After an analysis of Dr. Seuss’s book, The Sneetches, Luis described how our nation’s elementary schools debilitated the learning of ethnic Mexican grade-schoolers, both the US-born and migrant, by the ablation of cultural support systems. To prove his point, Luis broke down how entrusting parents escorted their children to their first days of school with mochilas metaphorically complete with the assets to communicate in both English and Spanish, knowledge of their rich history, and a strong identity of who they were. Straightaway, however, teachers at the classroom door seized from the mochilas of students these powers. Furthermore, schools grounded in a WASP settler colonial tradition did not celebrate or inculcate the danza, musica, and holiday traditions of the community they served. School systems, hence, excised the cultural connective tissue of chicanita y chicanito students, severely disabling their learning readiness from day one.
For young ethnic Mexican children to excel academically it behooved educators to embrace and center the cultural capital of language, history, and community of these students. As I account in Mexican Americans with Moxie, during the Chicano Movement, the Brown Berets of Oxnard understood this by staging a pedagogical intervention with the administrators and teachers of the Oxnard School District in the late 1960s. They pointed out to district officials that it was the teachers that were deficient, not the students. The Brown Berets then ran a tutorial program that centered a curriculum of the community, by the community, and for the community as an amour propre served as the foundation for learning excellence. A half century later, this model is mandated in California state law for high schools, community colleges, and universities as Ethnic Studies.

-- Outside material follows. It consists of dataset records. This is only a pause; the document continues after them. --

Simulation summary

GeSi4C5 (P3m1); GFN1-xTB (tight binding); transverse elastic wave velocity in the polycrystal 6.051 km s⁻¹; Θ_D (elastic) 884.3 K
La2YIn3Se6 (C2/m); DFT (PBEsol); transverse elastic wave velocity in the polycrystal 1.940 km s⁻¹; Θ_D (elastic) 208.8 K
intermetallic Y4RuNi3 (I4/mmm), I4/mmm atomic arrangement with 50% mixed pairs; SevenNet-l3i5 (machine-learned potential); transverse elastic wave velocity in the polycrystal 1.899 km s⁻¹; Θ_D (elastic) 236.0 K
tantalum iron arsenide TaFeAs (P-62m); DFT (PBEsol); transverse elastic wave velocity in the polycrystal 2.792 km s⁻¹; Θ_D (elastic) 389.8 K
intermetallic ZrPd6Ga (Cmmm), ordered Cmmm structure; PET-OMat-S (machine-learned potential); transverse elastic wave velocity in the polycrystal 2.293 km s⁻¹; Θ_D (elastic) 305.6 K
Ga2Al4AsP5 (P3m1); GAM; transverse elastic wave velocity in the polycrystal 4.094 km s⁻¹; Θ_D (elastic) 488.2 K
AlB4P3As2 (R3m); GFN1-xTB (tight binding); transverse elastic wave velocity in the polycrystal 4.682 km s⁻¹; Θ_D (elastic) 639.4 K
Cd2Mg2TeSe3 (Cm); PET-OMAD-S (machine-learned potential); transverse elastic wave velocity in the polycrystal 1.657 km s⁻¹; Θ_D (elastic) 181.7 K
cesium gold arsenide Cs2AuAs (Cmcm); DFT (PBEsol); transverse elastic wave velocity in the polycrystal 0.980 km s⁻¹; Θ_D (elastic) 99.99 K
Al2In3P4As (Imm2); r2SCAN meta-GGA; transverse elastic wave velocity in the polycrystal 3.082 km s⁻¹; Θ_D (elastic) 354.5 K
Cu2SiS2Te (Imm2); r2SCAN meta-GGA; transverse elastic wave velocity in the polycrystal 2.726 km s⁻¹; Θ_D (elastic) 333.2 K
intermetallic MnGaAl (P42/mmc); r2SCAN meta-GGA; transverse elastic wave velocity in the polycrystal 3.538 km s⁻¹; Θ_D (elastic) 460.6 K
intermetallic TiMnIrNi (P42/mmc); r2SCAN meta-GGA; transverse elastic wave velocity in the polycrystal 2.833 km s⁻¹; Θ_D (elastic) 395.8 K
calcium cobalt ruthenium germanide CaCoRuGe2 (C2); SevenNet-0 (machine-learned potential); transverse elastic wave velocity in the polycrystal 2.174 km s⁻¹; Θ_D (elastic) 279.9 K
intermetallic W2CoPt9 (P4/mmm); DFT (PBEsol); transverse elastic wave velocity in the polycrystal 2.327 km s⁻¹; Θ_D (elastic) 316.5 K
Sr2CdO2I2 (C2/m); DFT (PBEsol); transverse elastic wave velocity in the polycrystal 1.729 km s⁻¹; Θ_D (elastic) 196.2 K
intermetallic Pd5Ni (P-62m); DFT (PBEsol); transverse elastic wave velocity in the polycrystal 2.166 km s⁻¹; Θ_D (elastic) 301.5 K
strontium iridium rhodium oxide SrIrRhO6 (P-31c); MACE-MPA-0 (machine-learned potential); transverse elastic wave velocity in the polycrystal 2.230 km s⁻¹; Θ_D (elastic) 305.2 K
Hg2CdZn2Se2Te3 (P1), P1 atomic arrangement with 59% mixed pairs; PET-OMAD-S (machine-learned potential); transverse elastic wave velocity in the polycrystal 1.581 km s⁻¹; Θ_D (elastic) 171.4 K
Mo2RuNiSi2 (Ima2); MACE-MPA-0 (machine-learned potential); transverse elastic wave velocity in the polycrystal 2.859 km s⁻¹; Θ_D (elastic) 384.1 K
barium platinum oxide BaPtO3 (Cmcm); r2SCAN meta-GGA; transverse elastic wave velocity in the polycrystal 2.667 km s⁻¹; Θ_D (elastic) 370.7 K
intermetallic Ni4Cu3 (I4/mmm); DFT (PBEsol); transverse elastic wave velocity in the polycrystal 2.950 km s⁻¹; Θ_D (elastic) 445.8 K
TiCoGe (P-62m); r2SCAN meta-GGA (remark: doubtful: it relaxed to a cell whose proportions differ from the given one's by over 8%); transverse elastic wave velocity in the polycrystal 3.440 km s⁻¹; Θ_D (elastic) 475.4 K
intermetallic Fe3MnNi12 (P4/mmm); r2SCAN meta-GGA; transverse elastic wave velocity in the polycrystal 3.495 km s⁻¹; Θ_D (elastic) 522.1 K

I was blown back by Luis’ lecture. He was perfect for the position. A shoe in, I thought. But disappointedly, I never saw him again. Another white candidate became my colleague instead.
No matter. The struggle continues.
All, however, is not so bleak. Incremental, steady progress is being made in the diversification of the tenure-track faculty with the support of white allies who get it, so to speak, and who wish not to play the role of an Orientalist. They are ok with supporting Chicana/os and other people of color centering their experience and expertise in the further development of a university that serves the needs of a student population of the 21st century.
And for this, I hold qualified trust as there still remain academic departments, despite their empty liberal rhetoric of inclusion, at CSU Channel Islands that have no Chicanas or Chicanos as tenure-track faculty.